Nonlinear Dynamics Suppression of Bending Deflection in a Composite Laminated Plate Using a Beam Stiffener Due to Critical Buckling Load and Shear Force

In this paper, the nonlinear dynamics behavior of the bending deflection of a stiffened composite laminated plate is suppressed using beam stiffeners at different fiber volume fractions and different aspect ratios. The non-periodic motion and chaos in a stiffened composite laminated plate is detected using the largest Lyapunov exponent parameter and power density function of a fast Fourier transform (FFT). The critical buckling load is calculated at different thickness ratios, numbers of stiffeners, lamination angles and stiffener-depth ratios based on different boundary conditions. The nonlinear response of the bending deflection is analyzed analytically, numerically and experimentally.
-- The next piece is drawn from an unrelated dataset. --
Simulation summary

1. AcInS2 (space group P21/m): MN15-L orientationally averaged effective hole mass (harmonic average) 0.873 m₀
2. rocksalt lithium chloride: WC (remark: doubtful) orientationally averaged effective hole mass (harmonic average) 1.109 m₀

The analytic solution has been derived using Levy and Navier solutions of classical laminate plate theory at different boundary conditions (CLPT). The numerical simulation was conducted using the ANSYS program while the experiment test was carried out using a strain gauge through a strain meter device. Experimentally, a Southwell plot is used to investigate the value of the critical buckling load. The combined loading are the in-plane compression mechanical load and shear force. All the values of the largest Lyapunov exponent are positive, which gives indication to non-periodic motion and chaos. The nonlinear dynamics behavior of the bending deflection is decreased with the increasing of number of stiffeners in which the value of largest Lyapunov exponent has been decreased. The nonlinear dynamics behavior is increased with the increasing of aspect ratios and fiber volume fractions. The system with an aspect ratio (2.5) and fiber volume fraction (upsilon f = 80%) for an un-stiffened plate is more chaotic than the other systems.